- [Required action] Look through the records below for the line with "We ran DFT-PBEsol on He". Return that line and each one after it up to and including the line with "When Sb migration", exactly.

- [Given records]
{"formula": "ReB4", "sg": "P63/mmc", "xc": "DFT-PBE", "lattice parameter a [Å]": 2.935, "cell parameter along the c axis [Å]": 10.827, "lab value": "a = 2.93, c = 10.815 Å (hexagonal, puckered boron layers linked by B2 dumbbells, 300 K, synchrotron powder XRD)"}
{"formula": "CuSe3Br", "sg": "Pmna", "xc": "DFT-PBEsol", "lattice parameter a [Å]": 14.227, "b-axis lattice constant [Å]": 4.617, "cell parameter along the c axis [Å]": 7.504, "lab value": "a = 14.363, b = 4.488, c = 7.696 Å (diffraction, on the paper's own axes)"}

DFT results

When O diffusing interstitially in 3C-silicon carbide (space group No. 216) (path: the lowest for long-range travel, charge 0) is calculated with hybrid DFT (HSE06) (remark: depends on the cell's size; not checked against measurements), the ΔP_min, lowest principal value of the transition-state elastic dipole tensor less the orientational average of the ground-state one (P > 0 for expansion) is -10.1 eV, the second-largest eigenvalue of the migration dipole tensor P_sad − ⟨Pgs⟩, ground state averaged over its orientations, positive sign for dilation is 3.6 eV and the largest eigenvalue of ΔPij = Pij(saddle) − ⟨Pij(ground state)⟩ averaged over orientations (positive for lattice expansion) is 8.3 eV.
We ran hybrid DFT (HSE06) on Ni diffusing interstitially in hafnium dioxide (HfO2) (space group No. 29) (path: the lowest for long-range travel along one line, charge +2) (remark: the supercell may bias an open shell's anisotropy; not checked against measurements) and found that its ΔP_min, lowest principal value of the transition-state elastic dipole tensor less the orientational average of the ground-state one (P > 0 for expansion) is -12.3 eV, its second-largest eigenvalue of the migration dipole tensor P_sad − ⟨Pgs⟩, ground state averaged over its orientations, positive sign for dilation is -2.0 eV and its largest eigenvalue of ΔPij = Pij(saddle) − ⟨Pij(ground state)⟩ averaged over orientations (positive for lattice expansion) is 12.6 eV.
We ran DFT-PBEsol on He migration by the interstitial mechanism in α-Al2O3 (space group R-3c) (path: the lowest for long-range travel, charge 0) (remark: not checked against measurements) and found that its ΔP_min, lowest principal value of the transition-state elastic dipole tensor less the orientational average of the ground-state one (P > 0 for expansion) is -1.7 eV, its second-largest eigenvalue of the migration dipole tensor P_sad − ⟨Pgs⟩, ground state averaged over its orientations, positive sign for dilation is 4.8 eV and its largest eigenvalue of ΔPij = Pij(saddle) − ⟨Pij(ground state)⟩ averaged over orientations (positive for lattice expansion) is 9.5 eV.
We ran DFT (r2SCAN) on Pt migration by the vacancy mechanism in Nb (space group Im-3m) (path: the lowest for long-range travel, on Nb's site, paired with a vacancy of Nb) (remark: an unconfirmed saddle; the same calculation in PBEsol missed its lab check) and found that its ΔP_min, lowest principal value of the transition-state elastic dipole tensor less the orientational average of the ground-state one (P > 0 for expansion) is -4.3 eV, its second-largest eigenvalue of the migration dipole tensor P_sad − ⟨Pgs⟩, ground state averaged over its orientations, positive sign for dilation is 3.2 eV and its largest eigenvalue of ΔPij = Pij(saddle) − ⟨Pij(ground state)⟩ averaged over orientations (positive for lattice expansion) is 3.2 eV.
When Sb migration by the interstitial mechanism in wurtzite AlN (space group P63mc) (path: the lowest for long-range travel within one plane, charge -1) is calculated with DFT (r2SCAN) (remark: depends on the cell's size; a rival form or path lies close; not checked against measurements), the ΔP_min, lowest principal value of the transition-state elastic dipole tensor less the orientational average of the ground-state one (P > 0 for expansion) is -7.8 eV, the second-largest eigenvalue of the migration dipole tensor P_sad − ⟨Pgs⟩, ground state averaged over its orientations, positive sign for dilation is -7.7 eV and the largest eigenvalue of ΔPij = Pij(saddle) − ⟨Pij(ground state)⟩ averaged over orientations (positive for lattice expansion) is 21.8 eV.
We ran hybrid DFT (HSE06) on P migration by the interstitial mechanism in alpha-quartz SiO2 (space group P3221) (path: the lowest for long-range travel along one line, charge -1) (remark: a rival form or path lies close; not checked against measurements) and found that its ΔP_min, lowest principal value of the transition-state elastic dipole tensor less the orientational average of the ground-state one (P > 0 for expansion) is -9.4 eV, its second-largest eigenvalue of the migration dipole tensor P_sad − ⟨Pgs⟩, ground state averaged over its orientations, positive sign for dilation is -5.0 eV and its largest eigenvalue of ΔPij = Pij(saddle) − ⟨Pij(ground state)⟩ averaged over orientations (positive for lattice expansion) is 1.6 eV.
When H migration by the interstitial mechanism in diamond cubic Si (space group Fd-3m) (path: the lowest for long-range travel, charge -1) is calculated with hybrid DFT (HSE06) (remark: the same calculation in r2SCAN missed its lab check), the ΔP_min, lowest principal value of the transition-state elastic dipole tensor less the orientational average of the ground-state one (P > 0 for expansion) is -6.2 eV, the second-largest eigenvalue of the migration dipole tensor P_sad − ⟨Pgs⟩, ground state averaged over its orientations, positive sign for dilation is 2.5 eV and the largest eigenvalue of ΔPij = Pij(saddle) − ⟨Pij(ground state)⟩ averaged over orientations (positive for lattice expansion) is 2.5 eV.
When Rh diffusion via vacancies in fcc metallic rhodium (path: a nearest-neighbour hop) is calculated with DFT (r2SCAN) (remark: the same calculation in PBEsol missed its lab check), the ΔP_min, lowest principal value of the transition-state elastic dipole tensor less the orientational average of the ground-state one (P > 0 for expansion) is -0.4 eV, the second-largest eigenvalue of the migration dipole tensor P_sad − ⟨Pgs⟩, ground state averaged over its orientations, positive sign for dilation is 2.6 eV and the largest eigenvalue of ΔPij = Pij(saddle) − ⟨Pij(ground state)⟩ averaged over orientations (positive for lattice expansion) is 13.7 eV.
When Ag diffusing interstitially in diamond-cubic germanium (space group No. 227) (path: the lowest for long-range travel, charge +1) is calculated with hybrid DFT (HSE06) (remark: the same calculation in r2SCAN missed its lab check), the ΔP_min, lowest principal value of the transition-state elastic dipole tensor less the orientational average of the ground-state one (P > 0 for expansion) is -1.5 eV, the second-largest eigenvalue of the migration dipole tensor P_sad − ⟨Pgs⟩, ground state averaged over its orientations, positive sign for dilation is 3.0 eV and the largest eigenvalue of ΔPij = Pij(saddle) − ⟨Pij(ground state)⟩ averaged over orientations (positive for lattice expansion) is 3.0 eV.
We ran hybrid DFT (HSE06) on As diffusing interstitially in β-silicon nitride (path: the lowest for long-range travel along one line, charge -1) (remark: not checked against measurements) and found that its ΔP_min, lowest principal value of the transition-state elastic dipole tensor less the orientational average of the ground-state one (P > 0 for expansion) is -12.4 eV, its second-largest eigenvalue of the migration dipole tensor P_sad − ⟨Pgs⟩, ground state averaged over its orientations, positive sign for dilation is 0.9 eV and its largest eigenvalue of ΔPij = Pij(saddle) − ⟨Pij(ground state)⟩ averaged over orientations (positive for lattice expansion) is 3.9 eV.
We ran DFT-PBEsol on Pd diffusing interstitially in HZO (HfZrO4) (space group No. 7) (an ordered alloy, path: the lowest for long-range travel along one line, charge +2) (remark: a rival form or path lies close; not checked against measurements) and found that its ΔP_min, lowest principal value of the transition-state elastic dipole tensor less the orientational average of the ground-state one (P > 0 for expansion) is -9.8 eV, its second-largest eigenvalue of the migration dipole tensor P_sad − ⟨Pgs⟩, ground state averaged over its orientations, positive sign for dilation is 5.9 eV and its largest eigenvalue of ΔPij = Pij(saddle) − ⟨Pij(ground state)⟩ averaged over orientations (positive for lattice expansion) is 25.9 eV.
We ran hybrid DFT (HSE06) on Sn migration by the interstitial mechanism in hexagonal La2O3 (space group P-3m1) (path: the lowest for long-range travel within one plane, charge 0) (remark: not checked against measurements) and found that its ΔP_min, lowest principal value of the transition-state elastic dipole tensor less the orientational average of the ground-state one (P > 0 for expansion) is -10.1 eV, its second-largest eigenvalue of the migration dipole tensor P_sad − ⟨Pgs⟩, ground state averaged over its orientations, positive sign for dilation is -5.3 eV and its largest eigenvalue of ΔPij = Pij(saddle) − ⟨Pij(ground state)⟩ averaged over orientations (positive for lattice expansion) is 15.3 eV.
When B migration by the interstitial mechanism in Au (space group Fm-3m) (path: the lowest for long-range travel) is calculated with DFT (r2SCAN) (remark: the same calculation in PBEsol missed its lab check), the ΔP_min, lowest principal value of the transition-state elastic dipole tensor less the orientational average of the ground-state one (P > 0 for expansion) is -2.2 eV, the second-largest eigenvalue of the migration dipole tensor P_sad − ⟨Pgs⟩, ground state averaged over its orientations, positive sign for dilation is 5.6 eV and the largest eigenvalue of ΔPij = Pij(saddle) − ⟨Pij(ground state)⟩ averaged over orientations (positive for lattice expansion) is 5.6 eV.
When H diffusing interstitially in zircon-type ZrSiO4 (path: the lowest for long-range travel along one line, charge +1) is calculated with hybrid DFT (HSE06) (remark: not checked against measurements), the ΔP_min, lowest principal value of the transition-state elastic dipole tensor less the orientational average of the ground-state one (P > 0 for expansion) is -1.7 eV, the second-largest eigenvalue of the migration dipole tensor P_sad − ⟨Pgs⟩, ground state averaged over its orientations, positive sign for dilation is -0.6 eV and the largest eigenvalue of ΔPij = Pij(saddle) − ⟨Pij(ground state)⟩ averaged over orientations (positive for lattice expansion) is 2.1 eV.
We ran DFT-PBEsol on Fe diffusing interstitially in beta-gallia (path: the lowest for long-range travel along one line, charge +3) (remark: a rival form or path lies close; the supercell may bias an open shell's anisotropy; not checked against measurements) and found that its ΔP_min, lowest principal value of the transition-state elastic dipole tensor less the orientational average of the ground-state one (P > 0 for expansion) is -5.8 eV, its second-largest eigenvalue of the migration dipole tensor P_sad − ⟨Pgs⟩, ground state averaged over its orientations, positive sign for dilation is -1.4 eV and its largest eigenvalue of ΔPij = Pij(saddle) − ⟨Pij(ground state)⟩ averaged over orientations (positive for lattice expansion) is 2.9 eV.
We ran DFT (r2SCAN) on Ge diffusing interstitially in monoclinic zirconium oxide (space group No. 14) (path: the lowest for long-range travel within one plane, charge +4) (remark: a rival form or path lies close; not checked against measurements) and found that its ΔP_min, lowest principal value of the transition-state elastic dipole tensor less the orientational average of the ground-state one (P > 0 for expansion) is -16.2 eV, its second-largest eigenvalue of the migration dipole tensor P_sad − ⟨Pgs⟩, ground state averaged over its orientations, positive sign for dilation is 8.6 eV and its largest eigenvalue of ΔPij = Pij(saddle) − ⟨Pij(ground state)⟩ averaged over orientations (positive for lattice expansion) is 17.2 eV.
We ran DFT (r2SCAN) on Na diffusing interstitially in zincblende SiGe (an ordered alloy, path: the lowest for long-range travel, charge +1) (remark: not checked against measurements) and found that its ΔP_min, lowest principal value of the transition-state elastic dipole tensor less the orientational average of the ground-state one (P > 0 for expansion) is -4.7 eV, its second-largest eigenvalue of the migration dipole tensor P_sad − ⟨Pgs⟩, ground state averaged over its orientations, positive sign for dilation is 5.5 eV and its largest eigenvalue of ΔPij = Pij(saddle) − ⟨Pij(ground state)⟩ averaged over orientations (positive for lattice expansion) is 5.5 eV.
We ran DFT-PBEsol on Ag diffusing interstitially in wurtzite gallium(III) nitride (path: the lowest for long-range travel within one plane, charge +1) (remark: a rival form or path lies close; not checked against measurements) and found that its ΔP_min, lowest principal value of the transition-state elastic dipole tensor less the orientational average of the ground-state one (P > 0 for expansion) is -2.8 eV, its second-largest eigenvalue of the migration dipole tensor P_sad − ⟨Pgs⟩, ground state averaged over its orientations, positive sign for dilation is 1.0 eV and its largest eigenvalue of ΔPij = Pij(saddle) − ⟨Pij(ground state)⟩ averaged over orientations (positive for lattice expansion) is 2.6 eV.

- [Solution]
We ran DFT-PBEsol on He migration by the interstitial mechanism in α-Al2O3 (space group R-3c) (path: the lowest for long-range travel, charge 0) (remark: not checked against measurements) and found that its ΔP_min, lowest principal value of the transition-state elastic dipole tensor less the orientational average of the ground-state one (P > 0 for expansion) is -1.7 eV, its second-largest eigenvalue of the migration dipole tensor P_sad − ⟨Pgs⟩, ground state averaged over its orientations, positive sign for dilation is 4.8 eV and its largest eigenvalue of ΔPij = Pij(saddle) − ⟨Pij(ground state)⟩ averaged over orientations (positive for lattice expansion) is 9.5 eV.
We ran DFT (r2SCAN) on Pt migration by the vacancy mechanism in Nb (space group Im-3m) (path: the lowest for long-range travel, on Nb's site, paired with a vacancy of Nb) (remark: an unconfirmed saddle; the same calculation in PBEsol missed its lab check) and found that its ΔP_min, lowest principal value of the transition-state elastic dipole tensor less the orientational average of the ground-state one (P > 0 for expansion) is -4.3 eV, its second-largest eigenvalue of the migration dipole tensor P_sad − ⟨Pgs⟩, ground state averaged over its orientations, positive sign for dilation is 3.2 eV and its largest eigenvalue of ΔPij = Pij(saddle) − ⟨Pij(ground state)⟩ averaged over orientations (positive for lattice expansion) is 3.2 eV.
When Sb migration by the interstitial mechanism in wurtzite AlN (space group P63mc) (path: the lowest for long-range travel within one plane, charge -1) is calculated with DFT (r2SCAN) (remark: depends on the cell's size; a rival form or path lies close; not checked against measurements), the ΔP_min, lowest principal value of the transition-state elastic dipole tensor less the orientational average of the ground-state one (P > 0 for expansion) is -7.8 eV, the second-largest eigenvalue of the migration dipole tensor P_sad − ⟨Pgs⟩, ground state averaged over its orientations, positive sign for dilation is -7.7 eV and the largest eigenvalue of ΔPij = Pij(saddle) − ⟨Pij(ground state)⟩ averaged over orientations (positive for lattice expansion) is 21.8 eV.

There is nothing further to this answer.